Under the written terms of the policy and the facts presented both defendants in the personal injury action, Linda Christiаn as a user with permission and her father, Bob Christian as company president, were covered since the automobile involved was listed and identified as an "owned automobile.”
Evidence for the defendants showed that prior to the time the policy was issued and during the negotiations for the same, one or more of the executive officers of the Christian Brokerage Company advised the representative agen* for Allstate that some of the vehicles to be insured were titled in the name of the individual *852 officers of the family owned and operated corporation, and the automobiles were also driven for the personal use and convenience of these officers аnd members of their families. Notwithstanding this knowledge by Allstate’s agent, the company prepared and issued the policy in question and scheduled thеreon all of the vehicles to be insured, identifying them in the policy prepared and furnished as "owned automobiles of the company.” Under the policy provisions any driver using one of the vehicles with permission ofthe company would be afforded liability coverage whether driving on company business or personal business. The policy also provided that "a non-owned” automobile would not be afforded liability proteсtion unless being driven in the course of the company’s business. Evidence outside the policy showed that the automobile in question, which had beеn listed on the policy as an "owned automobile,” was in fact titled in the name of its president, Bob Christian. Allstate contended that the automobile in question was in fact a "non-owned automobile” and because of the admitted personal use at the time of the accident, thе policy afforded no liability coverage for its driver. Based on these facts, which were not contradicted, the trial court granted defendants a summary judgment, thus concluding that the policy in question afforded coverage to Linda Christian and her father, Bob Christian, for liability arising out of thе litigated accident. The Court of Appeals reversed the decision of the trial court in that respect and we must now consider the сorrectness of that opinion. Held:
Where an insurance company through its own agent has knowledge that the actual title to certain аutomobiles, to be insured along with other automobiles in a fleet policy, are actually titled in the names of persons associatеd with the insured rather than in the name of the insured itself; with that knowledge issues a policy of insurance naming the insured as the owner of all of the vehicles described in the policy; and calculates and collects an individual premium with respect to each of said automobiles оn that basis, it waives its right to later contend that one of the vehicles is titled in the name of an officer of the company so as to deny liаbility coverage on
*853
that vehicle as a nonowned vehicle. Such a waiver is estoppel by contract and the insurance carrier will not be permitted to avoid its responsibility under the contract as written through the use of aliunde evidence which would preclude cоverage under the terms of another contract provision.

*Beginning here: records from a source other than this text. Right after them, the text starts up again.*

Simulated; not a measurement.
{"formula": "Ba3B2S6", "space_group": "C2/c", "property": "relaxed structure and formation energy", "method": {"name": "r²SCAN+rVV10", "program": "dft", "known_error": "On compounds with a large volume per atom in our tests, it missed measured formation enthalpies by 0.06 eV per atom and volumes by 1.7% on average. Its competing phases and elements may have used any of our builds. Put on one zero, their energies agreed within 0.13 meV per atom in nine of ten, but about one magnetic run in fifty ended in another state."}, "notes": ["A learned potential took the relaxation's first steps, and DFT finished it. No distortion of lower symmetry was looked for, except any that an order of spins or orbitals brings, so the crystal may be unstable against one.", "The hull is built from a list of measured and predicted phases of these elements, in the same method. Most of those were relaxed by a learned potential and then loosely by DFT, which in a few left the potential's cell as it was.", "A label such as Ba1 counts that element's sites, in the structure's order.", "The formation energy is relative to bcc Ba, α-rhombohedral B and orthorhombic S₈.", "Our list of phases has no other structure of this formula, so none was compared.", "The gap in r²SCAN+rVV10 is typically 20 to 30% too narrow, by our tests."], "values": {"formation_energy_eV_per_atom": -1.675, "energy_above_hull_meV_per_atom": 11, "cohesive_energy_eV_per_atom": 5.11, "band_gap_eV": 2.42, "gap_is_direct": false, "least_direct_gap_eV": 2.44, "density_g_per_cm3": 3.6, "volume_Å3_per_atom": 26.24, "magnetic_order": "none", "dimensions_of_bonding": 3, "is_polar": false, "nearest_neighbours_Å": {"B–S": 1.82, "Ba–S": 3.17}, "neighbours": {"Ba1": "8 S at 3.22 to 3.35 Å", "Ba2": "8 S at 3.17 to 3.28 Å", "B": "3 S (1 at 1.82, 1 at 1.83 and 1 at 1.84 Å)", "S1": "1 B at 1.84 Å and 4 Ba (1 at 3.18, 2 at 3.22 and 1 at 3.28 Å)", "S2": "1 B at 1.83 Å and 4 Ba (2 at 3.24, 1 at 3.25 and 1 at 3.28 Å)", "S3": "1 B at 1.82 Å and 4 Ba at 3.17 to 3.35 Å"}, "shortest_distances_of_other_pairs_Å": {"Ba–B": 3.51}, "lowest_mixture_of_other_formulas": [{"formula": "Ba7B4S13", "space_group": "C2/c", "share_of_atoms": 0.873, "formation_energy_eV_per_atom": -1.761, "structure_is_from": "the Materials Project"}, {"formula": "BaB2S4", "space_group": "Cc", "share_of_atoms": 0.127, "formation_energy_eV_per_atom": -1.165, "structure_is_from": "the Materials Project"}], "energy_above_that_mixture_meV_per_atom": 11}, "structure": {"cell": {"a": 10.738, "b": 6.823, "c": 16.043, "beta": 100.79}, "sites": [["Ba", "4e", 0, 0.0179, 0.25], ["Ba", "8f", 0.1631, 0.4867, 0.5872], ["B", "8f", 0.1382, 0.3989, 0.8652], ["S", "8f", 0.0774, 0.2087, 0.9286], ["S", "8f", 0.1117, 0.3451, 0.3909], ["S", "8f", 0.2192, 0.316, 0.7818]], "relaxed_in": "r²SCAN+rVV10", "before_relaxation": {"source": "a guess, made by putting other elements into another crystal's structure, and relaxing or resizing it with learned potentials", "space_group": "C2/c", "cell": {"a": 10.815, "b": 6.858, "c": 16.182, "beta": 100.64}, "sites": [["Ba", "4e", 0, 0.0118, 0.25], ["Ba", "8f", 0.1631, 0.4908, 0.5871], ["B", "8f", 0.1398, 0.4074, 0.8649], ["S", "8f", 0.0785, 0.2173, 0.9268], ["S", "8f", 0.1133, 0.339, 0.3912], ["S", "8f", 0.2206, 0.3238, 0.7825]]}}, "notes_on_the_results": {"notes": ["Through its 8 S, Ba1 shares faces with 2 Ba, edges with 4 Ba and 2 B, and corners with 8 Ba and 4 B. Through its 8 S, Ba2 shares faces with 2 Ba, edges with 4 Ba and 3 B, and corners with 8 Ba and 2 B. Through its 3 S, B shares edges with 4 Ba, and corners with 4 Ba.", "The relaxed crystal is itself among the listed phases, one built by analogy with a form of Sr₃B₂S₆.", "No moments survive from a start with parallel spins.", "The band gap is indirect, from a point near k = (0.39, 0, 0.33) to Γ. At their nearest, the two edges' k-points lie 0.29 Å⁻¹ apart. The least direct gap lies at Γ. Here k is in the reciprocal axes of the conventional cell."]}, "run_times": {"relaxation_and_ground_state": ["The learned potential PET-MAD, first guess at the structure, which DFT may not use (22 atoms): 15 s on 4 vCPUs (AMD EPYC).", "r²SCAN+rVV10 single point, 2 runs (22 atoms): 11 s (24 k-points, spin-polarised) and 12 s (72 k-points) on 16 vCPUs (AMD EPYC).", "r²SCAN+rVV10 relaxation (22 atoms, 24 k-points, 5 steps): 15 s on 16 vCPUs (AMD EPYC).", "r²SCAN+rVV10 single point with band energies, 2 runs (22 atoms, 24 k-points): 8 s (bands at 15 k-points) and 18 s (bands at 53 k-points) on 16 vCPUs (AMD EPYC).", "Together these used 18 vCPU-minutes."]}}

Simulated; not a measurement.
{"formula": "LaSbS2Br2", "space_group": "P2_1/c", "property": "relaxed structure and ground state", "method": {"name": "PBEsol", "program": "dft", "in_general": "The crystal is relaxed with density functional theory in a plane-wave PAW code, using PBEsol, a GGA functional, with spin. DFT starts from a learned potential's guess (PET-MAD or PET-OMat) where that lies near the starting structure, and from the starting structure too where the guess goes far. A few collinear magnetic orders are tried wherever a moment survives, and the relaxation keeps the starting symmetry unless such an order lowers it. All this is at 0 K, for perfectly ordered crystals, without zero-point energy, spin–orbit coupling, a Hubbard U or long-range dispersion forces."}, "structure": {"cell": {"a": 8.713, "b": 9.164, "c": 16.928, "beta": 104.43}, "sites": [["La", "4e", 0.1116, 0.121, 0.2346], ["La", "4e", 0.3768, 0.61, 0.2575], ["Sb", "4e", 0.227, 0.6563, 0.9445], ["Sb", "4e", 0.2359, 0.0472, 0.9634], ["S", "4e", 0.0261, 0.6498, 0.45], ["S", "4e", 0.1592, 0.6797, 0.7975], ["S", "4e", 0.1643, 0.0813, 0.8153], ["S", "4e", 0.4288, 0.6472, 0.4471], ["Br", "4e", 0.0527, 0.6007, 0.1252], ["Br", "4e", 0.3369, 0.5778, 0.655], ["Br", "4e", 0.3433, 0.1915, 0.6667], ["Br", "4e", 0.422, 0.1064, 0.3693]], "relaxed_in": "PBEsol", "starting_structure": "a measured one from the Crystallography Open Database", "before_relaxation": {"space_group": "P2_1/c", "cell": {"a": 8.785, "b": 9.236, "c": 17.372, "beta": 104.09}, "sites": [["La", "4e", 0.1139, 0.1351, 0.2366], ["La", "4e", 0.3776, 0.6301, 0.2555], ["Sb", "4e", 0.2269, 0.6602, 0.946], ["Sb", "4e", 0.2304, 0.0446, 0.9536], ["S", "4e", 0.027, 0.6493, 0.4481], ["S", "4e", 0.1606, 0.666, 0.804], ["S", "4e", 0.1632, 0.0655, 0.8117], ["S", "4e", 0.4266, 0.6484, 0.448], ["Br", "4e", 0.0549, 0.6247, 0.1274], ["Br", "4e", 0.3385, 0.5607, 0.6593], ["Br", "4e", 0.3421, 0.1756, 0.6652], ["Br", "4e", 0.4224, 0.1276, 0.3679]]}}, "values": {"volume_Å3_per_atom": 27.27, "density_g_per_cm3": 4.92, "formation_energy_eV_per_atom": -1.337, "band_gap_eV": 2.04, "least_direct_gap_eV": 2.06, "magnetic_order": "none"}, "measured": ["Measured at an unlisted temperature: a = 8.785 Å, b = 9.236 Å, c = 17.372 Å and β = 104.09° (Gout et al., Journal of Solid State Chemistry 158, 218, 2001; COD 1526152). The relaxed volume is 4.2% smaller. In the measured cell, the relaxed fractional coordinates put every atom within 0.23 Å of its measured place."], "notes_on_the_results": {"notes": ["Relaxed LaSbS₂Br₂: space group P2_1/c, 48 atoms in the primitive cell, 27.27 Å³ per atom, 4.92 g/cm³", "Neighbours: La1 has 5 S at 2.93 to 3.07 Å and 4 Br (1 at 3.07, 2 at 3.08 and 1 at 3.21 Å). La2 has 3 S (1 at 2.89, 1 at 2.90 and 1 at 3.15 Å) and 6 Br at 3.06 to 3.32 Å. Sb1 has 3 S (1 at 2.42 and 2 at 2.51 Å) and 2 Br at 3.37 and 3.38 Å [SbS₃ trigonal pyramid; 2 more Br at 3.77 to 3.83 Å]. Sb2 has 5 S (3 at 2.45 to 2.54 and 2 at 3.08 to 3.15 Å) and 1 Br at 3.34 Å [SbS₃ trigonal pyramid]. S1 has 3 Sb (1 at 2.51, 1 at 2.54 and 1 at 3.15 Å, the nearest two 91° apart) and 1 La at 3.07 Å. S2 and S3 have 1 Sb at 2.42 to 2.45 Å and 3 La at 2.89 to 3.03 Å. S4 has 3 Sb (2 at 2.51 and 1 at 3.08 Å, the nearest two 91° apart) and 1 La at 3.15 Å. Br1 and Br4 have 2 La at 3.07 to 3.14 Å and 1 Sb at 3.37 to 3.38 Å. Br2 has 3 La (1 at 3.09, 1 at 3.21 and 1 at 3.32 Å) and 1 Sb at 3.34 Å. Br3 has 3 La (1 at 3.06, 1 at 3.08 and 1 at 3.14 Å). The shortest Sb–Sb distance is 3.59 Å.", "The strongest bonds, judged by their lengths, began as layers and now form a three-dimensional network. A bond that joins them, Sb–Br, has shortened from 3.60 to 3.34 Å.", "Formation energy: −1.337 eV per atom, from double hcp La (space group P6_3/mmc), rhombohedral Sb (space group R-3m), orthorhombic S₈ (space group Fddd) and solid Br₂ (space group Cmce).", "Magnetism: no moments survive from a start with parallel spins.", "Band gap (PBEsol): 2.04 eV, indirect, from a point near k = (0.45, 0.08, −0.65) to a point near k = (0.31, 0, −0.58). At their nearest, the two edges' k-points lie 0.11 Å⁻¹ apart. The least direct gap is 2.06 eV, at a point near k = (0.39, 0, −0.61). Here k is in the reciprocal axes of the conventional cell."]}, "run_times": {"this_calculation": ["The learned potential PET-MAD, first guess at the structure, which DFT may not use (48 atoms): 16 s on 4 vCPUs (AMD EPYC).", "PBEsol single point (48 atoms, 12 k-points, spin-polarised): 88 s on 16 vCPUs (Intel Xeon).", "PBEsol relaxation, 2 runs (48 atoms): 23 s (36 k-points, 2 steps) and 43 s (12 k-points, 9 steps) on 16 vCPUs.", "PBEsol single point with band energies, 3 runs (48 atoms, 12 k-points): from 36 s (bands at 42 k-points) to 2.0 min (bands at 38 k-points) on 16 vCPUs, summing to 3.2 min.", "Together these used 93 vCPU-minutes."]}}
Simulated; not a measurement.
{"formula": "Ca3Al2As4", "space_group": "C2/c", "property": "lattice thermal conductivity", "of": {"temperature_K": 300}, "method": {"name": "the phonons' Boltzmann equation with three-phonon, four-phonon and isotope scattering, and wave-like tunnelling between branches, on forces from r²SCAN", "program": "The DFT code, phono3py 4.13 and FourPhonon 1.3, with our own scripts for the force constants", "known_error": "In our test of r²SCAN near 300 K on 44 crystals that are bonded in three dimensions, it lay typically 13% above single crystals' measured values and 50% above polycrystals', and one in ten was off by a factor of 2."}, "notes": ["The crystal is taken as perfectly ordered, and any mixing of its elements on one kind of site, as in a solid solution, would usually lower the conductivity, and greatly if their masses differ widely.", "The conductivity is a mean over directions, for the perfect lattice as it is at 0 K, whether or not that survives to this temperature.", "The force constants were fitted to the forces in 78 randomly displaced supercells, with Born charges found by perturbation theory with r²SCAN.", "The strongest bonds set the cubic forces' share, which says little of a loosely held atom.", "The carriers' medians are weighted by the heat that each mode carries, and that of the free path needn't be the product of the other two. These medians follow whichever modes still carry the heat, so more scattering can raise them.", "Branches are counted from the lowest at each wavevector.", "The phonons' mesh has 350 wavevectors, and a listed mode's share of the heat is that of all its equivalent wavevectors together. The modes nearest Γ also stand for the longer waves that the mesh misses, so their shares, and those of the lowest frequencies, depend on the mesh. The four-phonon rates are sampled at random, so the lifetime and share of a mode that is scattered mostly that way can be far off.", "Tunnelling between branches is in the conductivity, and is left out of the shares of the heat and of the medians.", "The grains' walls are taken to scatter every phonon. The values by axis within one grain have the bulk crystal's tunnelling.", "An element's sites are numbered in the order in which the structure lists them.", "Wavevectors q are in the reciprocal axes of the conventional cell.", "The remaining notes are on the crystal's structure and ground state.", "The gap in r²SCAN is typically 20 to 30% too narrow, by our tests."], "values": {"conductivity_W_per_m_K": 2.1, "conductivity_by_axis_W_per_m_K": {"a": 2.1, "b": 2.3, "c": 1.8}, "principal_conductivities_W_per_m_K": [1.6, 2.3, 2.3], "isotopically_pure_conductivity_W_per_m_K": 2.1, "conductivity_in_100_nm_grains_W_per_m_K": 1.6, "conductivity_by_axis_within_one_100_nm_grain_W_per_m_K": {"a": 1.5, "b": 1.8, "c": 1.5}, "frequency_below_which_heat_is_carried_in_100_nm_grains_cm-1": {"50%": 62, "90%": 177}, "percent_of_heat_by_the_lowest_three_branches_in_100_nm_grains": 57, "lattice_thermal_diffusivity_mm2_per_s": 1.3, "isochoric_heat_capacity_MJ_per_m3_K": 1.59, "heat_carriers": {"median_free_path_nm": 21, "median_speed_km_per_s": 2.7, "median_lifetime_ps": 7.0, "percent_of_heat_capacity_that_carries_half_the_heat": 0.74}, "frequency_below_which_heat_is_carried_cm-1": {"50%": 49, "90%": 161}, "percent_of_heat_by_frequency_cm-1": {"0 to 20": 8, "20 to 40": 25, "40 to 60": 28, "60 to 80": 9, "80 to 100": 4, "100 to 120": 5, "120 to 140": 6, "140 to 160": 5, "160 to 180": 3, "180 to 200": 2, "over 200": 5}, "percent_of_heat_by_branch": {"1": 20, "2": 28, "3": 20, "4": 1, "5": 1, "6": 1, "7 to 54": 30}, "modes_that_carry_the_most_heat": [{"branch": 1, "at": "q = (1/5, 0, 0)", "equivalent_wavevectors": 2, "frequency_cm-1": 16, "speed_km_per_s": 3.1, "lifetime_ps": 150, "percent_of_heat": 5.9}, {"branch": 2, "at": "q = (0, 1/5, 0)", "equivalent_wavevectors": 2, "frequency_cm-1": 22, "speed_km_per_s": 3.3, "lifetime_ps": 60, "percent_of_heat": 3.8}, {"branch": 3, "at": "q = (0, 1/5, 0)", "equivalent_wavevectors": 2, "frequency_cm-1": 39, "speed_km_per_s": 5.7, "lifetime_ps": 15, "percent_of_heat": 2.8}, {"branch": 2, "at": "q = (0, 0, 1/7)", "equivalent_wavevectors": 2, "frequency_cm-1": 21, "speed_km_per_s": 3.1, "lifetime_ps": 42, "percent_of_heat": 2.6}, {"branch": 3, "at": "q = (1/5, 1/5, 0)", "equivalent_wavevectors": 4, "frequency_cm-1": 46, "speed_km_per_s": 5.3, "lifetime_ps": 9.1, "percent_of_heat": 2.4}, {"branch": 3, "at": "q = (1/5, 1/5, −1/7)", "equivalent_wavevectors": 4, "frequency_cm-1": 58, "speed_km_per_s": 4.9, "lifetime_ps": 11, "percent_of_heat": 2.3}, {"branch": 2, "at": "q = (1/5, 0, 0)", "equivalent_wavevectors": 2, "frequency_cm-1": 16, "speed_km_per_s": 3.2, "lifetime_ps": 51, "percent_of_heat": 2.1}, {"branch": 3, "at": "q = (0, 1/5, 1/7)", "equivalent_wavevectors": 4, "frequency_cm-1": 49, "speed_km_per_s": 4.9, "lifetime_ps": 8.1, "percent_of_heat": 2.0}], "heat_capacity_weighted_anharmonic_linewidth_percent_of_frequency": 1.8, "cubic_forces_at_classical_thermal_displacements_percent_of_harmonic": 18, "four_phonon_percent_of_heat_carrying_phonons_scattering": 20, "tunnelling_percent_of_conductivity": 12}, "structure": {"cell": {"a": 12.982, "b": 10.108, "c": 6.636, "beta": 90.79}, "sites": [["Ca", "4e", 0, 0.0988, 0.25], ["Ca", "8f", 0.1214, 0.372, 0.9758], ["Al", "8f", 0.2038, 0.1241, 0.5891], ["As", "8f", 0.1115, 0.3294, 0.4763], ["As", "8f", 0.1544, 0.088, 0.9381]], "relaxed_in": "r²SCAN", "starting_structure": "a calculated one from the Materials Project"}, "ground_state": {"method": "r²SCAN", "program": "dft", "energy_above_hull_meV_per_atom": 0, "magnetic_order": "none"}, "notes_on_the_results": {"notes": ["The direction of the lowest principal value lies 32° from the normal to a and b.", "The conductivity would be 34% higher without four-phonon scattering, and unchanged in the relaxation-time approximation.", "Our own correction for the longest sound waves, which phono3py's mesh samples poorly, gives 12% of the conductivity.", "Tunnelling isn't calculated again for the mean values without four-phonon scattering, with one isotope of each element and in grains, but is held at 0.25 W/(m K).", "By the fitted force constants, the lowest optical mode at Γ is 72 cm⁻¹, moving the atoms mostly along c, with 95% of its kinetic energy on Ca (92% on Ca2); and the lowest mode of the waves that double the cell, at q = (1/2, 1/2, 0), is 50 cm⁻¹, moving the atoms mostly along c, with 71% of its kinetic energy on As (38% on As2 and 34% on As1), 18% on Ca (10% on Ca1) and 11% on Al.", "A separate calculation of its harmonic spectrum, by frozen waves, found no imaginary mode at its own wavevectors."]}, "run_times": {"this_property": ["Drawing of randomly displaced supercells: 2 s on 4 vCPUs (AMD EPYC).", "r²SCAN single point, 82 runs: from 12 s (54 atoms, 6 k-points) to 86 s (90 atoms, 12 k-points) on 16 vCPUs (AMD EPYC), summing to 35 min.", "r²SCAN DFPT permittivity and Born charges with their ground state (18 atoms, 54 k-points, further k-points of its own for the field's response): 91 s on 16 vCPUs (AMD EPYC).", "phono3py and FourPhonon, phonon Boltzmann transport with three-phonon scattering and randomly sampled four-phonon processes, after a fit of force constants to given forces (18 atoms, 350 three-phonon q-points): 4.6 min on 16 vCPUs (AMD EPYC).", "Together these used 11 vCPU-hours."]}}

Brown v. Globe & Rutgers Fire Ins. Co.,
Allstate Ins. Co. v. Walker,
supra, which is the basis of the opinion of the Court of Appeals in this case is distinguishable. While waiver or estoppel may not be used to enlarge the coverage contained in a policy of insurance, it may nevertheless be invoked in a situation such as this to preclude an insurer from varying the terms of a policy of insurance as written.
Bell v. Studdard,
Because of the conclusion reached by the Court of Appeals in its opinion, othеr questions in the case were not passed upon and will not be considered here.
Judgment reversed and remanded for further proceedings not inconsistent with this opinion.